Note: This library is originally designed for 64bit system. It has been tested on arch X86-64 and ARMV8(64bit), and ARMV7(32bit).

change logs

  • Jun. 2018:
    • Added support for ARMV7 & V8
    • Tested on Raspberry Pi 3 B+ with Gentoo ARMV8 64bit (Linux Pi64 4.14.44-V8 AArch64)
    • Tested on Raspberry Pi 3 B+ with Raspbian ARMV7 32bit (Linux 4.14.34-v7 armv7l)
    • Added Benchmark Results for Raspberry Pi 3 B+ ARMV8 (Linux Pi64 4.14.44-V8 AArch64)
    • Added Benchmark Results for Raspberry Pi 3 B+ ARMV7 32bit (Linux 4.14.34-v7 armv7l)
  • Sept. 2017:
    • Significantly improved the performance of async::queue without bulk operations.
    • async::threadpool also benifits from this change.
    • A bounded MPMC queue async::bounded_queue was added to the lib, which is pretty useful for memory constrainted system or some fixed-size message pipeline design. The overall performance of this buffer based async::bounded_queue is comparable to bulk operations of node-based async::queue. async::bounded_queue shares the almost identical interface as async::queue, except for bulk operations, and a size prarameter has to be passed to bounded_queue's constructor, and also added blocking methods (blocking_enqueue & blocking_dequeue). TRAIT::NOEXCEPT_CHECK setting is also similar to async::queue to help handle exceptions that may be thrown in element's ctor. bounded_queue is basically a C++ implementation of PTLQueue design (Please read Dave Dice's article for details and references).

Features

  • interchangeable with std::async, accepts all kinds of callable instances, like static functions, member functions, functors, lambdas
  • dynamically changeable thread-pool size at run-time
  • tasks are managed in a lock-free queue
  • provided lock-free queue doesn't have restricted limitation as boost::lockfree::queue
  • low-latency for the task execution thanks to underlying lock-free queue

Tested Platforms& Compilers

(old versions of OSs or compilers may work, but not tested)

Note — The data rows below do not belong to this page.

Relaxed structures from a DFT study of these cases:
- the reaction Zr* + Htfac(g) → Zr(tfac)* + H* (on O) (tfac = trifluoroacetylacetonate) at a top Zr atom (originally bonded to 6 O) on bare monoclinic ZrO2(-111)
- a top Zr atom (originally bonded to 6 O) carrying 1 tfac (the surface has 1 H on its O atoms; tfac = trifluoroacetylacetonate) on bare monoclinic ZrO2(-111)

They can include metastable forms and reference structures, such as a clean host or a free molecule. Learned potentials proposed many of the starting structures, and made any amorphous part.

A slab (C5F3H5O74Zr36), relaxed in r2SCAN+rVV10 with the first 36 atoms held:
123
Lattice="11.9703 0 0 -4.9808 11.1149 0 0 0 27.5" pbc="T T F"
O 8.003 3.232 6
O 2.352 6.937 6
O -3.298 10.642 6
O 10.682 0.442 6.446
O 5.031 4.147 6.446
O -0.619 7.852 6.446
O 4.436 0.532 6.537
O -1.214 4.237 6.537
O 5.106 7.942 6.537
O 8.232 0.659 6.926
Zr 9.528 2.347 6.899
O 2.582 4.364 6.926
Zr 3.877 6.052 6.899
O -3.069 8.069 6.926
Zr -1.773 9.757 6.899
O 1.8 2.027 7.142
O 8.12 5.732 7.142
O 2.47 9.437 7.142
Zr 3.832 2.599 7.155
Zr -1.819 6.304 7.155
Zr 4.501 10.009 7.155
Zr 6.307 0.128 7.431
Zr 0.589 0.353 7.428
Zr 0.657 3.833 7.431
Zr 6.909 4.058 7.428
Zr 6.976 7.538 7.431
Zr 1.258 7.763 7.428
O 5.876 2.143 7.948
O 0.226 5.848 7.948
O 6.546 9.553 7.948
O -0.562 2.257 8.149
O 5.758 5.962 8.149
O 0.108 9.667 8.149
O 8.593 3.098 8.498
O 2.943 6.803 8.498
O -2.708 10.508 8.498
O 3.775 2.961 9.13
O -1.878 6.64 9.138
O 4.444 10.38 9.14
O 6.697 0.21 9.514
O 1.037 3.918 9.517
O 7.365 7.624 9.507
O 0.245 0.314 9.741
O 6.558 4.006 9.737
O 0.917 7.715 9.735
Zr -0.107 5.769 10.047
Zr 6.205 9.488 10.044
Zr 5.553 2.068 10.061
O 4.26 0.463 10.201
O 4.917 7.888 10.177
Zr -0.286 2.307 10.337
O -1.396 4.173 10.26
Zr 6.047 5.998 10.285
Zr 0.399 9.7 10.288
Zr 8.603 3.584 10.529
Zr 2.971 7.326 10.514
Zr -2.676 11.001 10.485
O 9.743 1.726 10.607
O 4.1 5.435 10.619
O -1.567 9.127 10.574
Zr 2.814 3.844 10.74
Zr -2.854 7.539 10.744
Zr 8.441 0.141 10.778
O 1.793 1.883 11.066
O 8.101 5.582 11.07
O 2.458 9.309 11.076
O 7.309 1.983 11.299
O 1.65 5.687 11.291
O -4.003 9.398 11.289
O 4.517 2.912 11.639
O -1.067 6.676 11.653
O 5.241 10.36 11.665
O 6.086 6.591 12.284
O 0.4 10.147 12.318
O -0.22 2.75 12.394
O 3.242 7.354 12.65
O -2.38 11.053 12.626
O 8.938 3.636 12.724
O -3.185 7.47 12.828
O 8.094 0.055 12.882
O 2.471 3.745 12.852
Zr 1.529 1.759 13.246
Zr 7.73 5.552 13.336
O 6.483 3.904 13.383
Zr 2.024 5.763 13.367
Zr 2.117 9.245 13.383
Zr -3.608 9.463 13.373
Zr 7.701 2.064 13.482
Zr 4.513 3.307 13.632
Zr -1.134 7.021 13.626
Zr 5.212 10.706 13.642
O 0.291 0.164 13.726
O 0.904 7.561 13.718
O 5.728 1.534 13.784
O 0.09 5.205 13.871
Zr 5.123 7.26 13.895
O 6.466 8.931 13.921
Zr -0.495 10.965 13.906
Zr -1.279 3.592 13.987
O 9.746 1.565 14.131
O 3.886 5.39 14.248
O -2.361 5.524 14.315
O -1.749 9.068 14.275
O 3.3 1.718 14.354
O 3.993 9.148 14.358
O 6.622 6.309 14.795
O 1.026 10.097 14.814
O 0.517 2.687 14.875
O 7.751 2.69 15.528
H 0.452 2.304 15.752
F 5.139 3.592 16.078
O 10.268 3.655 16.133
C 7.454 3.308 16.584
C 6.002 3.098 17.031
C 9.663 4.279 17.042
F 5.726 1.801 17.157
C 8.29 4.099 17.342
H -1.492 6.203 17.268
C -1.52 5.271 17.842
H -0.494 4.928 17.96
F 5.684 3.713 18.167
H 7.877 4.618 18.193
H -1.97 5.486 18.809

A slab (C5F3H5O74Zr36), relaxed in r2SCAN+rVV10 with the first 36 atoms held:
123
Lattice="11.9703 0 0 -4.9808 11.1149 0 0 0 27.5" pbc="T T F"
O 8.003 3.232 6
O 2.352 6.937 6
O -3.298 10.642 6
O 10.682 0.442 6.446
O 5.031 4.147 6.446
O -0.619 7.852 6.446
O 4.436 0.532 6.537
O -1.214 4.237 6.537
O 5.106 7.942 6.537
O 8.232 0.659 6.926
Zr 9.528 2.347 6.899
O 2.582 4.364 6.926
Zr 3.877 6.052 6.899
O -3.069 8.069 6.926
Zr -1.773 9.757 6.899
O 1.8 2.027 7.142
O 8.12 5.732 7.142
O 2.47 9.437 7.142
Zr 3.832 2.599 7.155
Zr -1.819 6.304 7.155
Zr 4.501 10.009 7.155
Zr 6.307 0.128 7.431
Zr 0.589 0.353 7.428
Zr 0.657 3.833 7.431
Zr 6.909 4.058 7.428
Zr 6.976 7.538 7.431
Zr 1.258 7.763 7.428
O 5.876 2.143 7.948
O 0.226 5.848 7.948
O 6.546 9.553 7.948
O -0.562 2.257 8.149
O 5.758 5.962 8.149
O 0.108 9.667 8.149
O 8.593 3.098 8.498
O 2.943 6.803 8.498
O -2.708 10.508 8.498
O 3.781 2.971 9.125
O -1.875 6.653 9.137
O 4.443 10.38 9.141
O 6.702 0.211 9.513
O 1.037 3.922 9.517
O 7.366 7.629 9.506
O 0.242 0.314 9.744
O 6.558 4.007 9.739
O 0.919 7.721 9.733
Zr -0.107 5.775 10.047
Zr 6.207 9.489 10.044
Zr 5.556 2.064 10.053
O 4.255 0.464 10.165
O -1.395 4.176 10.245
O 4.915 7.887 10.168
Zr -0.291 2.312 10.347
Zr 6.05 6.001 10.286
Zr 0.398 9.706 10.286
Zr 8.605 3.592 10.526
Zr 2.974 7.327 10.517
Zr -2.675 11.009 10.484
O 9.739 1.726 10.608
O 4.108 5.43 10.637
O -1.558 9.135 10.595
Zr 2.807 3.847 10.727
Zr -2.852 7.543 10.747
Zr 8.443 0.142 10.78
O 1.786 1.891 11.059
O 8.107 5.593 11.061
O 2.456 9.306 11.087
O 7.305 1.984 11.302
O 1.651 5.697 11.288
O -3.997 9.399 11.289
O 4.494 2.862 11.633
O -1.07 6.674 11.652
O 5.237 10.351 11.667
O 6.113 6.635 12.275
O 0.43 10.239 12.307
O -0.233 2.753 12.408
O -2.368 11.071 12.622
O 8.958 3.649 12.69
O 3.265 7.345 12.657
O 2.472 3.759 12.831
O -3.178 7.475 12.838
O 8.104 0.076 12.885
Zr 1.528 1.773 13.239
O 6.457 3.935 13.26
Zr 7.747 5.551 13.326
Zr 2.025 5.764 13.367
Zr 2.128 9.262 13.378
Zr -3.598 9.474 13.368
Zr 7.708 2.097 13.463
Zr 4.516 3.332 13.594
Zr -1.124 7.025 13.627
Zr 5.218 10.72 13.643
O 0.288 0.166 13.672
O 0.909 7.581 13.667
O 5.777 1.597 13.938
O 0.1 5.222 13.878
Zr 5.142 7.279 13.883
O 6.478 8.94 13.945
Zr -0.487 10.983 13.908
Zr -1.3 3.595 14.029
O 9.736 1.572 14.156
O 3.314 1.743 14.341
O 3.901 5.362 14.262
O -2.346 5.521 14.308
O -1.725 9.098 14.252
O 3.999 9.16 14.349
O 0.518 2.672 14.847
O 6.62 6.288 14.785
O 1.027 10.097 14.808
O 8.068 3.193 15.325
H 0.664 2.712 15.793
H 5.73 4.492 16.084
O -1.36 3.793 16.233
H 5.768 2.721 16.377
C 7.647 3.719 16.403
C 6.18 3.686 16.682
C 9.912 4.307 17.144
C 8.533 4.332 17.298
H 5.948 3.875 17.728
F 0.06 4.959 18.022
H 8.13 4.805 18.183
C -1.25 4.97 18.279
F -1.624 6.251 18.45
F -1.444 4.336 19.45

A slab (C5F3H5O74Zr36), relaxed in r2SCAN+rVV10 with the first 36 atoms held:
123
Lattice="11.9703 0 0 -4.9808 11.1149 0 0 0 27.5" pbc="T T F"
O 8.003 3.232 6
O 2.352 6.937 6
O -3.298 10.642 6
O 10.682 0.442 6.446
O 5.031 4.147 6.446
O -0.619 7.852 6.446
O 4.436 0.532 6.537
O -1.214 4.237 6.537
O 5.106 7.942 6.537
O 8.232 0.659 6.926
Zr 9.528 2.347 6.899
O 2.582 4.364 6.926
Zr 3.877 6.052 6.899
O -3.069 8.069 6.926
Zr -1.773 9.757 6.899
O 1.8 2.027 7.142
O 8.12 5.732 7.142
O 2.47 9.437 7.142
Zr 3.832 2.599 7.155
Zr -1.819 6.304 7.155
Zr 4.501 10.009 7.155
Zr 6.307 0.128 7.431
Zr 0.589 0.353 7.428
Zr 0.657 3.833 7.431
Zr 6.909 4.058 7.428
Zr 6.976 7.538 7.431
Zr 1.258 7.763 7.428
O 5.876 2.143 7.948
O 0.226 5.848 7.948
O 6.546 9.553 7.948
O -0.562 2.257 8.149
O 5.758 5.962 8.149
O 0.108 9.667 8.149
O 8.593 3.098 8.498
O 2.943 6.803 8.498
O -2.708 10.508 8.498
O 3.774 2.963 9.139
O -1.885 6.638 9.131
O 4.441 10.357 9.141
O 6.698 0.208 9.514
O 1.039 3.909 9.52
O 7.356 7.625 9.505
O 0.246 0.311 9.739
O 6.563 4.004 9.737
O 0.916 7.716 9.732
Zr 5.538 2.072 10.049
Zr 6.204 9.475 10.05
Zr -0.096 5.774 10.063
O 4.258 0.472 10.197
O 4.915 7.884 10.219
Zr -0.285 2.295 10.33
O -1.385 4.169 10.272
Zr 6.049 5.998 10.279
Zr 0.397 9.697 10.286
Zr 8.618 3.595 10.518
Zr 2.957 7.288 10.533
Zr -2.678 11.004 10.481
O 9.726 1.715 10.575
O 4.103 5.427 10.598
O -1.566 9.146 10.568
Zr -2.849 7.544 10.74
Zr 8.45 0.123 10.759
Zr 2.798 3.864 10.765
O 1.802 1.889 11.066
O 8.101 5.586 11.068
O 2.456 9.282 11.089
O 7.3 1.977 11.306
O 1.655 5.684 11.293
O -4.002 9.398 11.286
O -1.089 6.722 11.617
O 4.558 2.939 11.664
O 5.25 10.371 11.672
O 6.076 6.537 12.288
O 0.42 10.198 12.311
O -0.279 2.619 12.395
O -2.385 11.052 12.625
O 8.944 3.617 12.677
O 3.22 7.308 12.706
O -3.189 7.478 12.834
O 8.116 0.036 12.856
O 2.447 3.74 12.869
Zr 1.534 1.746 13.235
Zr 7.727 5.548 13.345
Zr 7.698 2.039 13.391
Zr 2.116 9.213 13.353
Zr -3.62 9.47 13.374
Zr 2.016 5.733 13.512
Zr 4.533 3.298 13.643
O 6.562 3.854 13.609
O -0.005 5.166 13.568
Zr -1.155 7.005 13.614
O 0.262 0.161 13.713
O 0.863 7.559 13.653
Zr 5.194 10.711 13.656
O 5.787 1.521 13.927
Zr 5.131 7.244 13.894
O 6.432 8.944 13.88
Zr -0.496 10.942 13.917
Zr -1.252 3.593 13.956
O 4.028 5.299 14.184
O 9.565 1.627 14.296
O 3.32 1.718 14.345
O -2.392 5.491 14.287
O -1.752 9.098 14.268
O 3.983 9.156 14.353
O 0.499 2.629 14.833
O 6.657 6.367 14.789
O 1.022 10.046 14.81
H 0.801 3.062 15.636
O 1.644 5.708 15.681
O -1.014 4.174 16.117
H 1.425 8.593 16.341
C 0.972 6.526 16.377
C -1.258 5.321 16.567
C -0.421 6.436 16.649
F 8.454 4.579 16.793
H 2.762 7.558 16.9
C 1.686 7.71 16.943
F 8.805 6.707 17.037
C 9.325 5.49 17.232
H -0.833 7.281 17.189
H 1.372 7.917 17.967
F 9.454 5.314 18.565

  • Windows 10 Visual Studio 2015+
  • Linux Ubuntu 16.04 gcc4.9.2+/clang 3.8+
  • MacOS Sierra 10.12.5 clang-802.0.42

Getting Started

Building the test& benchmark

C++11 compilers

If your compiler only supports C++11, please edit CMakeLists.txt with the following change:

set(CMAKE_CXX_STANDARD 14)
#change to 
set(CMAKE_CXX_STANDARD 11)

Build& test with Microsoft C++ REST SDK

If your OS is Windows or has cppresetsdk installed& configured on Linux or Mac, please edit CMakeLists.txt to enable PPL test:

option(WITH_CPPRESTSDK "Build Cpprestsdk Test" OFF)
#to
option(WITH_CPPRESTSDK "Build Cpprestsdk Test" ON)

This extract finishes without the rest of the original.